Another judgment day in the trial of the Senate President at the Code of Conduct Tribunal (CCT) is drawing nigh.

March 8 has been set aside by the Tribunal for the Federal Government and Dr. Bukola Saraki to adopt their final addresses in the false asset declaration suit brought against the Senate President.

This is a shift from the initial arrangement in the last sitting of the Tribunal. 

On February 6, the Tribunal fixed February 27 for the parties to adopt their addresses preparatory to judgment.

During the session on Tuesday, Mr Kanu Agabi, a counsel to the Senate President, claimed that the prosecution’s brief was only served on him on February 26.

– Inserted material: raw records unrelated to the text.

First-principles data

* TiN(100)-supported In_2 cluster (bare support), lowest-energy structure found, unreacted with the surface: r2SCAN+rVV10 (remark: this method missed its lab check) average adatom–adatom binding energy per atom of the cluster, isolated-adatom reference (positive = attractive) 0.41 eV, reaction energy for cluster(N) → cluster(N−1) + isolated adatom, all adsorbed 0.82 eV, cohesive energy per atom of the adsorbed cluster, including its bonding to the surface, vs. free atoms (positive = bound) 2.33 eV
* a 2-atom W cluster on Si(100)-(2×1), with one H on each dimer atom, lowest form found, including any reaction with the surface: rev-vdW-DF2 (remark: the same calculation in r2SCAN+rVV10 missed its lab check; an atom lies within the surface; includes the cost of raising sunken adatoms to the surface; it reacts with the surface, and a lower structure may well be missing) average adatom–adatom binding energy per atom of the cluster, isolated-adatom reference (positive = attractive) 1.34 eV
* 5-atom Mn cluster supported on α-cristobalite SiO$_2$(101) with a single-silanol density of 4.9 nm⁻², lowest-energy structure found, unreacted with the surface: PBEsol (remark: the same calculation in r2SCAN+rVV10 missed its lab check; rests on an intact structure that is metastable against reacting with the surface; its magnetic state differs between methods) average adatom–adatom binding energy per atom of the cluster, isolated-adatom reference (positive = attractive) 1.34 eV, cohesive energy per atom of the adsorbed cluster, including its bonding to the surface, vs. free atoms (positive = bound) 1.83 eV, E_3 + E_2 − E$_N$ (adsorbed clusters, N the total number of atoms) 3.75 eV
* Ni_4 on θ-TaN(0001) terminated by 1 ML NH at the next N sites, lowest-energy structure found, unreacted with the surface: RPBE (remark: the same calculation in r2SCAN+rVV10 missed its lab check; rests on an intact structure that is metastable against reacting with the surface; an idealized termination) average adatom–adatom binding energy per atom of the cluster, isolated-adatom reference (positive = attractive) 0.50 eV, formation energy per atom relative to the bulk metal 1.91 eV, cohesive energy per atom of the adsorbed cluster, including its bonding to the surface, vs. free atoms (positive = bound) 2.23 eV, E_2 + E_2 − E$_N$ (adsorbed clusters, N the total number of atoms) 1.65 eV
* a 2-atom Mo cluster on Ru(0001), with a full layer of H in fcc hollows, lowest form found, including any reaction with the surface: RPBE (remark: the same calculation in r2SCAN+rVV10 missed its lab check; it reacts with the surface, and a lower structure may well be missing) average adatom–adatom binding energy per atom of the cluster, isolated-adatom reference (positive = attractive) 0.79 eV, formation energy per atom relative to the bulk metal 1.63 eV, cohesive energy per atom of the adsorbed cluster, including its bonding to the surface, vs. free atoms (positive = bound) 4.02 eV
* a 6-atom Rh cluster on a free monolayer of MoS2, with one top S in 16 missing, lowest form found, unreacted with the surface: r2SCAN+rVV10 (remark: this method missed its lab check; each separated part has a vacancy of its own; rests on an intact structure that is metastable against reacting with the surface; the program warned about an electronic state) average adatom–adatom binding energy per atom of the cluster, isolated-adatom reference (positive = attractive) -0.60 eV, reaction energy for cluster(N) → cluster(N−1) + isolated adatom, all adsorbed -0.31 eV, E_4 + E_2 − E$_N$ (adsorbed clusters, N the total number of atoms) 0.02 eV, E_3 + E_3 − E$_N$ (adsorbed clusters, N the total number of atoms) -0.86 eV
* Ag_6 on single-layer WS$_2$, lowest-energy structure found, unreacted with the surface: HSE06+D3(BJ)//r2SCAN+rVV10 (remark: the same calculation in r2SCAN+rVV10 missed its lab check) average adatom–adatom binding energy per atom of the cluster, isolated-adatom reference (positive = attractive) 1.12 eV, cohesive energy per atom of the adsorbed cluster, including its bonding to the surface, vs. free atoms (positive = bound) 1.83 eV, E_4 + E_2 − E$_N$ (adsorbed clusters, N the total number of atoms) 2.09 eV
* Mo_3 cluster on fluorinated α-Al$_2$O$_3$(0001) (15.3 bridging F/nm²), lowest-energy structure found, unreacted with the surface: rev-vdW-DF2 (remark: the same calculation in r2SCAN+rVV10 missed its lab check; the flat form isn't level) average adatom–adatom binding energy per atom of the cluster, isolated-adatom reference (positive = attractive) 2.33 eV, reaction energy for cluster(N) → cluster(N−1) + isolated adatom, all adsorbed 2.57 eV, formation energy per atom relative to the bulk metal 4.29 eV, cohesive energy per atom of the adsorbed cluster, including its bonding to the surface, vs. free atoms (positive = bound) 2.47 eV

The lawyer told the panel that he required some days to read through the process in order to respond to the issues raised.

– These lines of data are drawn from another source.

1. Y₃AuAl₃Si₂ (No. 157): TM density of states within about 0.4 eV of the Fermi energy 0.447 states/eV per atom
2. MgVO₃ (No. 63), (110) face, film 4.7 angstroms in thickness: DFT (r2SCAN) E_surf 1.29 J m⁻²
3. ScTaFe₄ (No. 216), neutral C interstitial (Cᵢ), calculated in a cell of 24 atoms: DFT (PBEsol) density of states within about 0.4 eV of the Fermi energy 0.990 states/eV per atom, spin polarisation near the Fermi level -8.85 %, net spin magnetisation per cell 20.76 μ_B, highest spin magnetic moment among all atomic sites 1.717 μ_B
4. HfTiMoNi, slab cut parallel to the (110) plane, thickness ≈ 9 Å, Pt substituted for the outermost Ni: HISS work function 4.59 eV
5. Hf₃ZrO₈ (No. 121), neutral Hf vacancy (V_Hf) (site 1 of 2), 24-site supercell, all Δμ = 0 relative to the elemental phases: r2SCAN+rVV10 (remark: doubtful: it includes the strain energy of another functional's geometry) defect formation energy 17.25 eV
6. CoAlSi (No. 11), Pd substituting for Co (Pd_Co), 1 in every 12 substituted: SOGGA11 density of states within about 0.4 eV of the Fermi energy 0.464 states/eV per atom
7. BaPb₄Se₅ (No. 71): DFT (r2SCAN) average volume per atom 30.9 A^3/atom
8. Ga₂AlB₂P₅ (No. 8), (010) face, film 3.5 angstroms in thickness: hybrid DFT (HSE06) average nearest-neighbor distance 2.008 Å, vertical distance between the film's topmost and bottommost nuclei 2.505 Å, smallest interatomic separation 1.864 Å
9. Mn2CrGeN (I4/mcm): DFT (PBEsol) (remark: doubtful) K_0 228 GPa
10. Hf₂SnS₄Se₂ (No. 8), neutral Hf vacancy (V_Hf) (site 2 of 2), 27-site supercell, all Δμ = 0 relative to the elemental phases: r2SCAN+rVV10 (remark: doubtful: it includes the strain energy of another functional's geometry) defect formation energy 7.14 eV
11. In₄Ga₃Sb₇ (No. 119), neutral In vacancy (V_In) (site 2 of 2), calculated in a cell of 28 atoms: hybrid DFT (HSE06) calculated highest occupied to lowest unoccupied eigenvalue gap 0.000 eV
12. δ-WN (P-6m2), La substituting for W, 1 in 18: DFT (r2SCAN) density of states within about 0.4 eV of the Fermi energy 0.247 states/eV per atom
13. wurtzite-stannite Ag₂HgSnSe₄, vanadium substituting for Sn, 1 in every 4 substituted: hybrid DFT (HSE06) calculated widest band gap in the vicinity of the Fermi level 0.962 eV, calculated highest occupied to lowest unoccupied eigenvalue gap 0.962 eV, net spin magnetisation per cell 0.998 μ_B, highest spin magnetic moment among all atomic sites 1.217 μ_B
14. Hf₄N₅ (No. 87), neutral Hf vacancy (V_Hf), calculated in a cell of 36 atoms: hybrid DFT (HSE06) density of states within about 0.4 eV of the Fermi energy 0.000 states/eV per atom
15. TiMoN (No. 109), (110) face, film 7.4 angstroms in thickness: WC density of states within about 0.2 eV of the Fermi energy 0.855 states/eV per atom
16. Mn2Ga2Ge (P-3m1), neutral Ge interstitial, 30-atom cell: HISS density of states within about 0.4 eV of the Fermi energy 0.343 states/eV per atom, spin polarisation near the Fermi level -19.63 %, net spin magnetisation per cell 42.09 μ_B, highest spin magnetic moment among all atomic sites 4.022 μ_B
17. Hf₅Ga₂N₃ (No. 166), neutral Ga vacancy (V_Ga), 40-site supercell, all Δμ = 0 relative to the elemental phases: DFT (r2SCAN) defect formation energy 2.96 eV
18. V₂Mo₂Al₃ (No. 166), neutral Mo-on-Al antisite defect (Mo_Al) (14-fold site), 28-site supercell, all Δμ = 0 relative to the elemental phases: DFT (PBEsol) defect formation energy 0.44 eV
19. TaCo₂Al₅ (No. 139), (100) face, film 7.8 angstroms in thickness: DFT (PBEsol) work function 4.64 eV
20. MgZnS2 (Cm): DFT (r2SCAN) calculated bandgap energy 3.32 eV
21. YCu₂As₂ (No. 164): r2SCAN-L (remark: doubtful: it includes the strain energy of another functional's geometry) ΔE_f -0.67 eV per atom
22. Ba₂Mg₆In (No. 12): r2SCAN+SOC density of states within about 0.4 eV of the Fermi energy 0.572 states/eV per atom
23. PtTeSe₄, neutral Pt-on-Se antisite defect (Pt_Se) (next to 2 Pt and 1 Te) in a sheet, calculated in a cell of 36 atoms: DFT (PBEsol) (remark: doubtful) conduction band minimum below the vacuum level 4.58 eV
24. Zr₃In, slab cut parallel to the (0001) plane, thickness ≈ 10 Å, Pb substituted for the outermost In: hybrid DFT (HSE06) calculated bandgap energy 0.00 eV
25. Mg₅Rh₆Cu (No. 71): r2SCAN+SOC calculated bandgap energy 0.00 eV
26. Si₅CGe₄ (No. 8), (010) face, film 5.6 angstroms in thickness: hybrid DFT (HSE06) (remark: doubtful: it includes the strain energy of another functional's geometry) E_surf 1.26 J m⁻²
27. Sn₃Ge₃S₄Se₈, atomically thin sheet: r2SCAN+D3(BJ) ionization energy 6.10 eV
28. BaNb₇O₉ (No. 123), Cd substituting for Nb (Cd_Nb) (site 3 of 3), with 14.3% cadmium: r2SCAN+SOC density of states within about 0.4 eV of the Fermi energy 0.291 states/eV per atom
29. Ga2Te2BrI (Cm), neutral Br vacancy, 36-atom cell: v2-sregTM calculated widest band gap in the vicinity of the Fermi level 0.588 eV, calculated highest occupied to lowest unoccupied eigenvalue gap 0.588 eV
30. In₅P₂Sb₃ (No. 71), (010) face, film 11.5 angstroms in thickness: DFT (PBEsol) E_surf 0.29 J m⁻²
31. V₂MnBr₆ (No. 12): HSE12 (remark: not the ground state) calculated bandgap energy 4.22 eV
32. ZrPd₅Ag₂ (No. 139), (100) face, film 6.0 angstroms in thickness: hybrid DFT (HSE06) (remark: doubtful: it includes the strain energy of another functional's geometry) E_surf 1.50 J m⁻²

Agabi, therefore, urged the court to adjourn the matter, adding that going ahead to adopt his client’s arguments without recourse to issues raised in the prosecution’s brief would be unprofessional.

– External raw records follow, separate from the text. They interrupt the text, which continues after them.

formula; space group; system; method; remark; result
Be2Ag4SiGeTe8; Amm2; -; PBEsol; -; "density of states within about 0.4 eV of the Fermi energy 0.252 states/eV per atom; mixing enthalpy with respect to I-42m BeAg2SiTe4 and I-42m BeAg2GeTe4 0.832 meV/atom"
V3Mo4; R-3; neutral Mo-on-V antisite, 28-atom cell; r²SCAN; -; density of states within about 0.4 eV of the Fermi energy 0.653 states/eV per atom
CaIn5O8; F-43m; -; r²SCAN+D3(BJ)-ATM; -; density of states within about 0.4 eV of the Fermi energy 0.101 states/eV per atom
Mg2Ni3In; P63/mmc; -; r²SCAN; -; density of states within about 0.4 eV of the Fermi energy 0.647 states/eV per atom
Y3Sb2S; P-3m1; germanium substituting for antimony, 1 in every 8 substituted; LDA; -; density of states within about 0.4 eV of the Fermi energy 0.273 states/eV per atom
full-Heusler MnFe2Si; -; indium substituting for silicon, 1 in every 8 substituted; r²SCAN+rVV10; doubtful: the run may have ended in a false, metastable or unconverged electronic or spin state; "density of states within about 0.4 eV of the Fermi energy 0.940 states/eV per atom; spin polarisation in the vicinity of the Fermi level -26.64 %; total magnetic moment per cell 48.37 Bohr magnetons; largest on-site spin moment 2.618 Bohr magnetons"
La4Cu2O; I4/mmm; -; HSE06; -; density of states within about 0.4 eV of the Fermi energy 0.686 states/eV per atom
Hf3S5Te; P3m1; iodine substituting for sulfur (site 3 of 5), 1 in every 20 substituted; rVV10; -; density of states within about 0.4 eV of the Fermi energy 0.289 states/eV per atom
Ga4NAs3; Amm2; -; PBEsol; -; density of states within about 0.4 eV of the Fermi energy 0.152 states/eV per atom
Sr8BiSb5; I-4; neutral vacant strontium site (site 2 of 2), supercell of 28 atoms; HSE06; -; density of states within about 0.4 eV of the Fermi energy 0.657 states/eV per atom
WC-type MoC; -; zinc substituting for molybdenum, 1 in every 18 substituted; r²SCAN+SOC; -; density of states within about 0.4 eV of the Fermi energy 0.270 states/eV per atom
CaMn3V4O12; Im-3; selenium substituting for oxygen, 1 in every 24 substituted; HSE06; -; "density of states within about 0.4 eV of the Fermi energy 0.041 states/eV per atom; spin polarisation in the vicinity of the Fermi level 100 %; total magnetic moment per cell 38 Bohr magnetons; largest on-site spin moment 4.310 Bohr magnetons"
SrLaGe4; I-4m2; -; MS-PBEl; -; density of states within about 0.4 eV of the Fermi energy 0.347 states/eV per atom
hexagonal TaB2; -; yttrium substituting for tantalum, with 12.5% yttrium; HSE06; -; density of states within about 0.4 eV of the Fermi energy 0.260 states/eV per atom
Pd4Ag3Te; I4/mmm; -; r²SCAN; -; density of states within about 0.4 eV of the Fermi energy 0.419 states/eV per atom
Ta2Nb3Ru5; P2/m; hafnium substituting for tantalum, 1 in every 6 substituted; HSE06; doubtful: the cell isn't fully relaxed; density of states within about 0.4 eV of the Fermi energy 0.274 states/eV per atom
Ir2Ni; I4/mmm; -; AM05; -; density of states within about 0.4 eV of the Fermi energy 1.298 states/eV per atom
Zn6InGa8; R-3; neutral vacant zinc site, supercell of 30 atoms; PBEsol; -; density of states within about 0.4 eV of the Fermi energy 0.349 states/eV per atom
Nb2W8Mo; C2/m; -; HSE06; -; density of states within about 0.4 eV of the Fermi energy 0.322 states/eV per atom
ScPtPd2; P4/mmm; neutral Pt vacancy, 32-atom cell; r²SCAN; -; density of states within about 0.4 eV of the Fermi energy 0.616 states/eV per atom
BaMg4Ge2Si; P4/mmm; neutral Ge vacancy, 32-atom cell; LDA; -; density of states within about 0.4 eV of the Fermi energy 0.215 states/eV per atom
TaPtSe2Te2; P-3m1; neutral Se-on-Pt antisite, 24-atom cell; HSE12s; -; density of states within about 0.4 eV of the Fermi energy 0.296 states/eV per atom
A15 Nb3Au; -; scandium substituting for gold, 1 in every 8 substituted; HSE12s; -; density of states within about 0.4 eV of the Fermi energy 0.953 states/eV per atom
InBi; P4/nmm; As substituting for In, 1 in 16; HSE06; -; density of states within about 0.4 eV of the Fermi energy 0.299 states/eV per atom
SrTa3O6; R3m; neutral Sr vacancy, 50-atom cell; r²SCAN; -; density of states within about 0.4 eV of the Fermi energy 0.382 states/eV per atom
Co2PtTe4; Fd-3m; neutral tellurium interstitial, supercell of 28 atoms; r²SCAN; -; density of states within about 0.4 eV of the Fermi energy 0.389 states/eV per atom
SrCu2SnSb2; P-3m1; neutral vacant copper site, supercell of 24 atoms; BEEF-vdW; -; density of states within about 0.4 eV of the Fermi energy 0.255 states/eV per atom
AgNiTe2; R-3m; lead substituting for silver, 1 in every 7 substituted; r²SCAN+rVV10; -; density of states within about 0.4 eV of the Fermi energy 0.559 states/eV per atom
V2Cu; Fmmm; -; r²SCAN; -; density of states within about 0.4 eV of the Fermi energy 0.834 states/eV per atom
AgAl; Fmm2; lead substituting for silver (site 2 of 4), 1 in every 12 substituted; MS-B86bl; -; density of states within about 0.4 eV of the Fermi energy 0.365 states/eV per atom
NbRu2NiAl2; Amm2; -; PBEsol; -; density of states within about 0.4 eV of the Fermi energy 0.546 states/eV per atom
Ge; -; substitutional sulfur atom, 1 in every 54 substituted; vdW-DF2; -; density of states within about 0.4 eV of the Fermi energy 0.105 states/eV per atom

After Agabi presented his reasons for seeking adjournment, the counsel to the Federal Government, Mr Rotimi Jacobs, admitted that his brief was served late on the defence team.

He, however, blamed the late service on the defence team.

Jacobs claimed that Agabi had served on him his process after the expiration of the seven days ordered by the Tribunal, emphasising that the situation brought him in collision with the deadline.

The Court of Appeal in Abuja, on December 2017 partially set aside the decision of the Tribunal that dismissed the suit against the Senate president.

The appellate court ordered that Saraki be re-tried on three out of the 18-count charges filed against him by the Federal Government in 2015.

Also Read: Saraki Trial Begins Again At Code Of Conduct Tribunal

That decision informed a revisit of the process by the panel led by Justice Tinuade Akomolafe-Wilson, which has dismissed 15 out of the 18-count charges, but ordered Saraki to answer count 4, 5 and 6 of the charges.

The News Agency of Nigeria reports that the outstanding three charges bordered on alleged false declaration of his property on 17A/17B, McDonald Street, Ikoyi, Lagos and incoherent asset declaration after serving his tenure as governor of Kwara.